Overseas Death, Burial Practices, and Ancestral Worship: An Interpretation for Cremation Practices among Diasporic Chinese in the Philippines


Speaker: Prof. Gyo Miyahara (宮原曉), Osaka University

Date: 22nd Oct 2015 (Thursday)

Time: 3:00pm – 4:30pm

Venue: 406B, Wong Foo Yuan Building, Chung Chi College, CUHK




Anthropological studies on Diasporic Chinese usually describe the migrant’s social world in the actuality of their lifetime experiences. Most of researchers assume that Chinese overseas are living in a space, which is given a form by nation-states involved, and tend to describe migrants’ actuality just focusing on their lifetime experiences. However, the social world is formed based not only on their lifetime experiences but also their views on the world after death. What is turning geographical space into “lived space” is migrants’ actuality acquired through their experiences, which is formed both through individual lifetime movements, productions, consumptions, reproductions and imagination on the world after death. This presentation will illustrate various burial practices among Diasporic Chinese in the Philippines, and discuss how deterritorialized and reterritorialized migrants have formed and managed “lived space” around them in the continuum of before and after death.

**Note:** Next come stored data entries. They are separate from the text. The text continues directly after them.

crystal	space group	system	method	remark	shortest B-N bond (at the B core) [Å]	longest B-N bond (at the B core) [Å]
BN	F-43m, cubic	30° Shockley partial, Burgers vector b = 1/6⟨112⟩, ξ = ⟨110⟩, glide on (111), lowest-energy core configuration among those tried, dipole supercell, d_core–core = 12 Å	r²SCAN	not checked against measurements; the cell has little or no gap, so it may not be converged	1.48	1.68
Task: estimate the DFT-r2SCAN result for the (041) surface plane of B2BeMn2 [Cmmm, No. 65].
Answer: work function 4.94 eV

Q: What does derived from perturbation theory for the dielectric response (r2SCAN) give for Bi3LaTe6 [R3m, No. 160]?
A: The largest principal refractive index is 4.53 and the mean Born charge of Bi is 5.38 e.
Simulation summary

| Crystal | Space group | Theory | Result |
|---|---|---|---|
| LaRh6Ge3Si | P-6m2 | r2SCAN meta-GGA | interband ε2 (3 eV) 15; interband ε2 (5 eV) 9.1 |
| Mg7Cu2Ga2 | C2/m | r2SCAN meta-GGA | absorption of a small sphere in water (400 to 700 nm) 8.8 μm²/μm³; absorption of a small sphere in water (700 to 1350 nm) 2.0 μm²/μm³ |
{"compound": "NaN3", "space_group": "R-3m", "method": "SevenNet-0 (machine-learned potential)", "remark": "without LO-TO splitting", "maximum zone-center phonon frequency (no LO-TO splitting) [1/cm]": 2154}
{"compound": "orthorhombic TaNi5", "space_group": "#65", "system": "biaxially strained by -2.25% in the (001) plane, cell otherwise fixed", "method": "r²SCAN+rVV10", "density of states within about 0.2 eV of the Fermi energy [states/eV per atom]": 0.740, "energy relative to the unstrained structure [meV atom⁻¹]": 20.31, "average of the two in-plane principal stresses (tension taken as positive) [GPa]": -13.52}
{"compound": "rhombohedral ordered InP0.25Sb0.75", "space_group": "#160", "method": "DFT-PBEsol", "volume [A^3/atom]": 32.2}
{"compound": "rhombohedral NaIF6", "space_group": "#148", "method": "DFT-r2SCAN", "lowest Γ-point phonon frequency excluding acoustic modes (imaginary reported as negative) [1/cm]": -121.1, "orientationally averaged electronic relative permittivity ε_r,∞": 2.456, "polarization-averaged long-wavelength refractive index": 1.567, "optical birefringence (extraordinary minus ordinary)": 0.041}
{"compound": "trigonal HgZnSSe", "space_group": "#156", "system": "+3% (0001) biaxial strain", "method": "DFT-r2SCAN", "volume [A^3/atom]": 25.1}
{"compound": "tetragonal HfIrGe2", "space_group": "#129", "method": "DFT-r2SCAN", "density ρ [g/cm³]": 12.58, "mean nearest-neighbour distance [angstrom]": 2.673, "lattice constant a [angstrom]": 3.943, "cell parameter along the c axis [angstrom]": 8.759, "⟨d⟩ from the Ir site to its 4 NNs [angstrom]": 2.520}
{"compound": "orthorhombic YSc4GaN6", "space_group": "#47", "method": "LAK", "remark": "doubtful: it includes the strain energy of another functional's geometry", "heat of formation [eV per atom]": -1.66}
{"compound": "rhombohedral In2Al3P2Sb3", "space_group": "#160", "system": "at a pressure of 0.5 GPa", "method": "DFT-r2SCAN", "remark": "without LO-TO splitting", "maximum zone-center phonon frequency (no LO-TO splitting) [1/cm]": 433}
{"compound": "tetragonal V2Ru3Zn", "space_group": "#123", "system": "under uniaxial strain of -1.6% in the [001] direction", "method": "DFT-HSE06", "calculated band-gap energy [eV]": 0.00}
{"compound": "tetragonal BaSr3AsBiO", "space_group": "#107", "method": "DFT-HSE06", "frequency of the highest optical mode at Γ in the computed cell [1/cm]": 287.1, "mixing enthalpy with respect to I4mm Sr4AsBiO and I4mm Ba4AsBiO [meV atom⁻¹]": -11.04}
{"compound": "monoclinic GeSiN2O", "space_group": "#8", "method": "DFT-r2SCAN", "heat of formation [eV per atom]": -1.20}
{"compound": "trigonal Cd6Hg2Se5Te3", "space_group": "#156", "method": "DFT-r2SCAN", "density ρ [g/cm³]": 6.140, "mean nearest-neighbour distance [angstrom]": 2.705, "lattice constant a [angstrom]": 4.458, "cell parameter along the c axis [angstrom]": 29.12, "⟨d⟩ from the Hg site to its 4 NNs [angstrom]": 2.733}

First-principles data

the Pt(111)/wz-Al₀.₆₇Sc₀.₃₃N(0001)/Pt(111) heterostructure under short-circuit conditions (8 cation planes thick, ordered alloy with zigzag chains of the rarer cation, fcc Pt strained to fit the film, abrupt single-domain model, with 1/3 N removed and 1/3 O added for each outermost cation at its top interface, polarized away from the top interface, at the interface that the polarization points away from) was studied in r2SCAN+rVV10 (remark: not checked against measurements), where its area-normalised count of contacts from film aluminum to electrode platinum equals 7.2 per nm², its smallest interatomic separation between film-side Al and electrode-side Pt equals 3.00 Å and its mean interfacial bond length between film Al and electrode Pt equals 3.01 Å.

amorphous InGaZnO4 quenched at 3 K/ps, In atom (bonded to 5 O; to 6 O without the defect; 2.53 Å from the defect) at an O vacancy (charge 0; the missing O was bonded to 1 In, 1 Ga and 2 Zn; nearest metals Ga at 1.6 Å, Zn at 1.9 Å, Zn at 2.5 Å, In at 2.5 Å and Ga at 3.5 Å) by r²SCAN (remark: not checked against measurements; a learned potential made the glass; with the core hole its sign may differ) → ΔEB(In 1s, initial state) with respect to the pristine-film In average 0.77 eV, change in the atom's initial-state In 1s binding energy on introducing the defect 0.23 eV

| Formula | Symmetry | Case | measured | Method | Remark | Result |
|---|---|---|---|---|---|---|
| gallium indium nitride (Ga₂InN₃) | P2₁/m, monoclinic | - | - | RPBE | doubtful | density of states within about 0.4 eV of the Fermi energy 0.013 states/eV per atom |
| In₂Ge₂O₇ | Fd3̄m, cubic | substitutional Sb on the Ge site, 1 out of 8 | undoped In2Ge2O7 (C2/m): band gap 4.43 eV | PBE | - | calculated maximum gap around the Fermi energy 0.820 eV; calculated occupied-unoccupied gap 0.000 eV |
| CuZn2As2O8 | P-1 | - | - | PBE+D3(BJ) | - | net magnetic moment μ 0.08 μ_B/atom |
| manganese mercury sulfide (Mn₂HgS₃) | Imm2, orthorhombic | - | - | PET-OMat-S (machine-learned potential) | - | B0 55 GPa |
| Ti | - | thin (101̄0)-oriented layer, ca. 13 Å thick, outermost titanium exchanged for cobalt | - | PBEsol | - | calculated band gap 0.00 eV |
| MgSO₄ | Cmcm, orthorhombic | neutral antisite Mg on the S sublattice, simulation box of 36 atoms | - | PBEsol | doubtful: the run may have ended in a false, metastable or unconverged electronic or spin state | net spin magnetic moment per cell 4.003 Bohr magnetons |
| ordered Ga₀.₅Al₁.₅O₃ | R3, rhombohedral | neutral Ga vacancy, simulation box of 40 atoms | Ga0.5Al1.5O3 (alloy, R-3c): band gap 7.88 eV (film, XPS energy-loss onset) | revPBE | - | calculated maximum gap around the Fermi energy 4.319 eV; calculated occupied-unoccupied gap 0.000 eV |
| mäkinenite (NiSe) | - | - | a = 10.007, c = 3.333 Å (γ, millerite type, hexagonal axes, X-ray powder diffraction), density 7.114 g/cm³ (γ, millerite type, powder, X-ray) | PBEsol | - | a 9.833 angstrom; c-axis length 3.288 angstrom; theoretical density 7.473 g/cm³; average nearest-neighbour interatomic distance 2.341 angstrom; shortest nearest-neighbor distance 2.341 angstrom |
| SiGe | Cm | neutral Ge-on-Si antisite (site 4 of 5), 30-atom cell | Si0.5Ge0.5 (alloy, amorphous): optical gap 1.45 eV (film, hydrogenated a-Si,Ge:H, about 50 at.% Ge, glow discharge, Tauc plot) | GFN1-xTB (tight binding) | - | calculated maximum gap around the Fermi energy 0.306 eV; calculated occupied-unoccupied gap 0.306 eV |
| tantalum niobium carbide (Ta₅NbC₆) | P2/m, monoclinic | - | - | optB86b-vdW | doubtful: it includes the strain energy of another functional's geometry | formation energy -0.68 eV atom⁻¹ |
| ThCoPb | P-62m | - | - | r2SCAN | - | average volume per atom 21.9 Å^3/atom |
| GeSn₃Si₂N₈ | Pm, monoclinic | - | - | PBE | - | formation energy -0.18 eV atom⁻¹ |
| potassium sodium telluride (KNaTe) | Pnma, orthorhombic | - | - | HSE06@PBE | - | calculated direct band gap 2.679 eV |
| intermetallic AgSn₂ | Fm3̄m, cubic | substitutional In on the Sn site, 1 out of 16 | - | r2SCAN | - | energy of substitution -0.30 eV |
| (110)-oriented intermetallic RuCuAl₂ surface | P4/mmm, tetragonal | 6.4-Å-thick slab | - | LDA | - | surface energy 1.93 J/m2 |
| TiO2-II | Pbcn | (001) surface, 4.9 Å film | - | PBEsol | - | average nearest-neighbour interatomic distance 1.800 angstrom; z_max − z_min of the slab's atomic positions 3.972 angstrom; shortest nearest-neighbor distance 1.794 angstrom |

Q: What does r²SCAN give for an O atom (bonded to 2 In and 2 Ga at 1.90 to 2.26 Å) in InGaZnO₄ in the amorphous phase (quenched structure 8, no defects) (remark: such values missed their lab check; a learned potential made the glass)?
A: The quadrupole coupling C_Q of ¹⁷O is 2.43 MHz and the field-gradient asymmetry η is 0.36.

ordered WGe0.5Si1.5 (space group Amm2, no. 38), (010) facet, 9.2 Å film / rSCAN (remark: doubtful) / density of states within about 0.2 eV of the Fermi level: 0.454 states/eV per atom
rocksalt yttrium nitride (space group Fm-3m, no. 225), (110) facet, 10.3 Å film / SCAN / ionization potential: 3.0 eV
silver copper sulfide (space group Cmcm, no. 63), (100) facet, 7.8 Å film / GGA-PBEsol / electron affinity: 4.1 eV
MgZnV2F10 (space group C2, no. 5) / HSE / largest spin moment on one atom: 1.512 μB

First-principles data

La3Ni2P2N3 (I4/mmm), (103) surface, ending in half a plane of La over La and Ni; DFT (r2SCAN); direction-averaged surface stress (tensile positive) 0.0 N/m
intermetallic Er2Ni2In (Cmmm, no. 65), (0 0 1)-oriented surface, top layer 2 Er, then Ni2In; DFT (r2SCAN); workfunction 3.21 eV
Y3WB7 (yttrium tungsten boride) (Cmcm, no. 63), (0 0 1)-oriented surface, top layer B, then B and YWB; DFT (r2SCAN); workfunction 4.12 eV
ordered Mg0.5Zn0.5HfRh2 (R-3m, no. 166), (0001)-oriented surface, top layer a half layer of Mg, then Rh; DFT (r2SCAN); workfunction 3.76 eV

Calculated properties

| crystal | symmetry | case | theory | remark | average DOS within approximately ±0.4 eV of the Fermi level [states/eV per atom] |
|---|---|---|---|---|---|
| ZrTaSiGe3 | Pmm2 | 1 + 1 superlattice | BEEF-vdW | - | 0.529 |
| Sc2AuTl | P4/mmm | - | TM | - | 0.860 |
| Au<sub>2</sub>Ba<sub>2</sub>GaSn | P2<sub>1</sub>/c | SL with (m, n) = (2, 2) | HISS | - | 0.484 |
| BaFeLa<sub>2</sub> | R3m | - | r²SCAN+rVV10 | - | 1.178 |
| CaPd<sub>2</sub>SiSn | I4mm | - | optB88-vdW | - | 0.508 |
| Pd<sub>2</sub>S | P6<sub>3</sub>/mmc | - | optPBE-vdW | - | 0.587 |
| ScCo2Ga2 | I4/mmm | - | DFT (PBEsol) | - | 0.919 |
| HfMoO<sub>8</sub>Ta<sub>2</sub> | P2/m | SL with (m, n) = (2, 2) | rev-vdW-DF2 | - | 0.233 |
| AsTe<sub>2</sub>Y<sub>3</sub> | P-3m1 | - | r2SCAN meta-GGA | - | 0.470 |
| CdRu<sub>4</sub>Y<sub>6</sub>Zn | P4/mmm | SL with (m, n) = (2, 2) | r2SCAN meta-GGA | doubtful: differences from other cells or methods may come from unequal k-meshes, smearings or other settings | 0.601 |
| GaNZr<sub>3</sub> | Cmcm | - | HSE06 hybrid DFT | - | 0.413 |
| AlPtW | P4/nmm | - | DFT-LDA | - | 0.460 |
| Bi<sub>2</sub>CuIn<sub>4</sub>NiPd<sub>2</sub> | P3m1 | SL with (m, n) = (1, 1) | AM05 | - | 0.437 |
| Ti3In | Pmmn | - | DFT-LDA | - | 1.169 |
| AgInSSe | R3m | SL with (m, n) = (1, 1) | DFT (PBEsol) | doubtful: the average over energy may be far from the value at the Fermi level itself, and can even change the other way | 0.329 |
| MnTiW | I4mm | - | optB86b-vdW | - | 0.502 |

Computed values

gas-phase reaction LaCl2(SH) → LaCl2 + SH; PBE0-D3(BJ); La-S distance to the leaving ligand in the reactant 2.675 Å; total Wiberg-Mayer bond order to the leaving ligand 1.07; relaxed force constant of the bond that breaks 136 N/m; Bader charge on the leaving ligand in the reactant -0.64 e; electronic dissociation energy to unrelaxed fragments 394 kJ/mol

Simulation summary

| formula | system | method | remark | deformation energy of the surface [eV] | molecular deformation energy on adsorption [eV] | interaction term of the adsorption energy, with adsorbate and surface in their deformed geometries [eV] | ΔEc,nl on adsorption (nonlocal dispersion term) [eV] |
|---|---|---|---|---|---|---|---|
| BuNH2 adsorbed on hydroxylated monoclinic ZrO2(-111), with 4.5 bridging OH per nm² | adsorbed without dissociation, 0.75/nm² | r2SCAN+rVV10 | a bond of the surface opens | 0.38 | 0.09 | -2.03 | -0.40 |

DFT results

With r2SCAN+rVV10, we obtain for Bi₈GdGe₇SbTe₁₉ (Cm, monoclinic) (remark: the magnetic order is undecided) a magnetization M of 0.19 μB/atom. With DFT-r2SCAN, we obtain for Au₃CaCuGaSi₃Y₃ (P6₃/mmc, hexagonal) a magnetization M of 0.00 μB/atom. With r2SCAN+U, we obtain for the (21-31) surface of Sc3MoO6 (R-3) an E_ads(H) on an anion of -0.76 eV. With DFT-HSE06, we obtain for Lu2MgS4 (Fd-3m) a computed energy gap of 2.88 eV.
Calculated properties

At the DFT-PBEsol level, tetragonal Mo2Au (space group I4/mmm, No. 139) shows a DOS within ~0.2 eV of E_F of 0.735 states/eV per atom and a ⟨v_F⟩ of 5.486 10⁵ m/s.
At the PET-OMat-S (machine-learned potential) level, cubic LaAu4Ag (space group F-43m, No. 216) shows a mean atomic volume of 20.8 Å^3/atom.
At the DFT-PBEsol level, orthorhombic VMnIrNi (space group Pmmm, No. 47) (remark: doubtful) shows a bulk modulus B of 242 GPa.
According to RPA@r2SCAN, trigonal Ti5Mo (space group P-3m1, No. 164) has a formation energy from the elements of 0.05 eV per atom.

{"compound": "Ga diffusion in the fcc Al matrix, away from grain boundaries", "method": "DFT-PBEsol", "remark": "the same calculation in r2SCAN missed its lab check", "energy of the substitutional Ga above the most stable state of Ga there [eV]": 0.00, "energy of the pair of substitutional Ga and a vacancy on Al sites above the most stable state of Ga there [eV]": 0.69}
Simulation summary

With PBE+U, we obtain for K<sub>3</sub>Fe<sub>2</sub>CoF<sub>9</sub> (P4/mmm) a formation energy of -2.75 eV per atom.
Simulation summary

When a (001) slab of MgK2H4 (space group I4/mmm, no. 139) (13.4 Å thick layer) is calculated with PBEsol+D3(BJ) (remark: doubtful: it includes the strain energy of another functional's geometry), the E_surf is 0.31 J m⁻².

When Ge incorporated on the Si sublattice in CdI2-type silicon disulfide (space group P-3m1, no. 164) (substituted fraction x = 1/9) is calculated with HSE06+D3(BJ), the theoretical widest DOS gap near the Fermi level EF is 2.018 eV and the theoretical energy gap between occupied and unoccupied states is 2.018 eV.

When As substituting for S in AgBiSBr2 (space group Cmcm) (1 in 6) is calculated with N12 (remark: doubtful: it includes the strain energy of another functional's geometry), the substitution energy is 1.13 eV.

When a neutral Zn vacancy in ZnBa2S3 (space group Pnma, no. 62) (48-atom supercell) is calculated with r²SCAN, the mean radial displacement of the defect's first coordination shell (positive outward) is 0.041 angstrom and the largest atomic shift in the host crystal is 0.150 angstrom.

When the (010) surface of Pd5CuGa6 (space group Cmmm) (6.5 Å film) is calculated with r2SCAN+D3(BJ), the E_surf is 1.23 J m⁻².

We ran HSE06 on ordered Zn0.5Cd0.5Ac2O4 (space group Cmmm, no. 65) (remark: doubtful: the cell and its end members may not have kept one structure) and found that its excess enthalpy over a mechanical mixture of I4/mmm ZnAc2O4 and I4/mmm CdAc2O4 is -0.169 meV atom⁻¹.

When ordered Y2Hf0.5Zr0.5As2.5P0.5 (space group Cm, no. 8) is calculated with BEEF-vdW (remark: doubtful: it includes the strain energy of another functional's geometry), the excess enthalpy over a mechanical mixture of Cm Y4Hf2As5P and Cm Y4Zr2As5P is -0.325 meV atom⁻¹.

We ran TM on Ca4Zn2N2BiSb (space group I4/mmm, no. 139) and found that its E_f is -0.72 eV per atom.

We ran optB88-vdW on a (100) slab of Pt5Rh2Mo2 (space group C2/m, no. 12) (16.5 Å thick layer) and found that its workfunction is 5.30 eV.

We ran r²SCAN on a neutral La vacancy in La2ZnGe (space group Fm-3m) (32-atom cell) and found that its mean radial displacement of the defect's first coordination shell (positive outward) is 0.069 angstrom and its largest atomic shift in the host crystal is 0.286 angstrom.

When Sc4GeS3 (space group I4/mmm, no. 139) is calculated with SevenNet-0 (machine-learned potential), the second-order elastic constant C44 is 20.13 GPa, the Poisson's ratio (Hill) is 0.336, the polycrystalline longitudinal elastic wave velocity vl is 5.711 km s⁻¹, the S-wave velocity of the polycrystalline material is 2.838 km s⁻¹ and the Debye temperature from elastic constants is 357.9 K.

When Zn2Pd3AgSi4 (space group C2, no. 5) is calculated with PBEsol, the incompressibility is 123 GPa.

Simulation summary

PBEsol run on antiperovskite Sc3InC (Pm-3m) finished: lattice constant a = 4.506 Å, density = 4.750 g/cm³, mean distance to the nearest neighbour = 2.440 Å [experimental value: a = 4.54 Å (powder)]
Calculated properties

According to GGA-PBEsol, Nb2CN (space group Pm, #6) has a DOS near E_F (about ±0.4 eV) of 0.384 states/eV per atom.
With DFT (PBEsol), we obtain for CsIrO2 [R-3m] a calculated direct band gap of 1.626 eV.
With evGW0@r2SCAN, we obtain for SnPbSeTe [P63mc] a calculated direct band gap of 1.250 eV.
With DD-r2SCANH, we obtain for TeZn (uniaxial [111] strain of +0.8%) a calculated direct band gap of 2.448 eV. In the lab, unstrained TeZn (zinc blende, F-43m) shows a band gap of 2.25 eV.
Calculations on ordered Sc0.5Ga0.5N [R-3m] (uniaxial [11-20] strain of +0.8%) with DFT (PBEsol) yield a calculated direct band gap of 2.835 eV.
Calculations on Ga2SSe2 [I41md] with r2SCAN+rVV10 yield a calculated direct band gap of 2.342 eV.
With RS-DDH, we obtain for Tl2HSBr [P21/m] (+2% uniaxial strain along [100], other dimensions held) a calculated direct band gap of 2.814 eV.
With SCAN, we obtain for ordered OsSi0.75Ge0.25 [R3] a calculated direct band gap of 0.643 eV.
Calculations on AlCdNO [Pmc21] with DD-RSH-CAM yield a calculated direct band gap of 3.445 eV.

With LDA, we obtain for a sheet of AgP2BiSe6 (R-3) (4 layers) an ionization energy of 5.68 eV.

Simulation summary

At the DFT-PBEsol level, the La1 Pb1 (001) surface (space group I41/amd) (11.0 Å film) shows a surface energy of 0.61 J m⁻².
According to DFT (r2SCAN), the La1 Pd2 Sn2 (010) surface (space group C2/m) (6.8 Å film) has a surface energy of 1.21 J m⁻².
According to PET-MAD-S 1.6 (machine-learned potential), the Ge2 Ru1 Zr2 (100) surface (space group P4/mbm) (6.4 Å film) has a surface energy of 2.06 J m⁻².
At the DFT (r2SCAN) level, the (11-20) surface of ScSb (space group P63/mmc) (10.2 Å film) shows a surface energy of 1.11 J m⁻².
At the HSE12 level, the CmCl3 (10-10) surface (space group P63/m) (12.7 Å film) (remark: doubtful: it includes the strain energy of another functional's geometry) shows a surface energy of 0.08 J m⁻².
At the r2SCAN+D4 level, the Cu2 In1 (001) surface (space group Cmcm) (10.7 Å film) shows a surface energy of 1.20 J m⁻².
At the PET-MAD-S 1.6 (machine-learned potential) level, the Bi1 La1 Y1 (100) surface (space group P4/nmm) (6.9 Å film) shows a surface energy of 0.97 J m⁻².
According to DFT-PBEsol, the C2 N2 Ti3 V1 (010) surface (space group Cm) (4.5 Å film) has a surface energy of 3.39 J m⁻².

NaSm(CO3)2 [R-3] / DFT-r2SCAN / density: 3.94 g/cm³ / energy above competing phases: 42 meV/atom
Calculated properties

orthorhombic AlGa3As2P2 [No. 35] by GFN1-xTB (tight binding) => enthalpy of mixing ΔH_mix from the P-43m end members AlGa3P4 and AlGa3As4 -22.75 meV atom⁻¹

First-principles data

Compound, Functional, Hf-N separation at the saddle point for the dissociating bond [Å], "Imaginary frequency of the transition state (magnitude, rigid slab) [1/cm]", "q_ads(TS), net Bader charge [e]", ΔE_ZPE‡ for the forward reaction [eV]
dissociation step *Hf(NH2)I2 → *HfI2 + *NH2 on the (100) facet of HfN terminated by both Hf and N, rev-vdW-DF2, 3.16, 208, -0.80, -0.02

We ran DFT-PBEsol on a neutral Si-site vacancy (V(Si)) (site 1 of 2) in GeSi3O8 [P2/m, monoclinic] (supercell size: 48 atoms, reference: pure elements) and found that its formation energy is 14.38 eV.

Formula & Space group & Case & Functional & Remark & Mean in-plane stress, positive in tension [GPa] \\
\hline
arsenopyrite iron arsenic sulfide & - & +2% (100) biaxial strain & PBEsol & - & 7.855 \\
In3AlO6 & R3 & -2% biaxial strain in the (10-10) plane & LDA & - & -6.077 \\
L10 TiGa & - & +1.2% (001) biaxial strain & PBEsol & doubtful & 2.317 \\
LuAl3O6 & R3 & +2.25% biaxial strain in the (11-20) plane, other dimensions held & PBE & - & 8.607 \\
m-hafnium oxide & - & +2.4% (001) biaxial strain & PBEsol & - & 9.881 \\
Ge₂Ga₂Te₅ & P-3m1, no. 164 & (0001)-plane biaxial strain: +2.4%, cell clamped out of plane & rev-vdW-DF2 & - & 2.176 \\
Pb₂ZrNbO₆ & P4mm, no. 99 & +2.4% (001) biaxial strain & r²SCAN & - & 5.340 \\
ScGaO₃ & R3c, no. 161 & -2% (0001) biaxial strain & PBE & - & -7.777 \\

Calculated properties

Crystal; Case; Theory; Remark; Result
Hf(OMe)4 adsorbed on α-cristobalite SiO2(101) with 2.4 OSiMe3 and 2.4 OH per nm²; associative (non-dissociative) adsorption at 0.61 nm⁻²; r2SCAN+rVV10; one of several forms of this termination; "length of the shortest O-H···O H-bond, measured from the surface H atom to the acceptor 1.81 Å; largest change in d(Hf–O) from the free to the adsorbed molecule 0.054 Å; largest change in d(C–O) from the free to the adsorbed molecule 0.021 Å"
1,2,4-triazole adsorbed on amorphous Si3N4 with 4.3 NH2 and 4.3 NH per nm²; coverage 0.86 per nm², intact; r2SCAN+rVV10; "one small patch, and a learned potential made the glass; the surface is metastable, as it has a lower form"; "minimum H···N distance of the N–H···N hydrogen bonds donated by the adsorbate 1.88 Å; largest change in d(N–H) from the free to the adsorbed molecule 0.033 Å; largest change in d(C–N) from the free to the adsorbed molecule -0.012 Å; largest change in d(C–H) from the free to the adsorbed molecule -0.003 Å"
Compound & Symmetry & Case & Theory & Lattice parameter a [Å] & Lattice parameter b [Å] & c [Å] & ρ [g/cm^3] & Average nearest-neighbor distance ⟨d$_{NN}$⟩ [Å] & d$_{min}$(C–first shell) [Å] \\
\hline
YCrFeCoC & Pmmm & -1.5% biaxial strain parallel to (001) & DFT-PBEsol & 3.829 & 3.834 & 4.002 & 7.567 & 2.091 & 1.915 \\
DFT (r2SCAN) predicts that Si at the Σ3 (112)[1-10] symmetric tilt grain boundary (coherent twin) in bcc Mo (substituting for Mo, 2.74 solute atoms per nm²) has a smallest distance between an silicon atom and any molybdenum atom of 2.64 Å, a silicon solute charge by Bader partitioning of -0.57 e and a dilation normal to the GB plane relative to the clean GB of -0.07 Å.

Gyo Miyahara, a social anthropologist, is the Deputy Director and Professor in Global Collaboration Center at Osaka University. He is the Chair of the Steering Committee of the Japan Consortium for Area Studies. His current research topic include social anthropology on law and legal culture, and the impacts of migration and displacement on human life and culture, with specialization in Southeast Asia, Fujian, and Japan. His recent publication includes the edited volume Pain, Sadness, and Others: A Reflection on Fieldwork (Global Collaboration Center, 2015).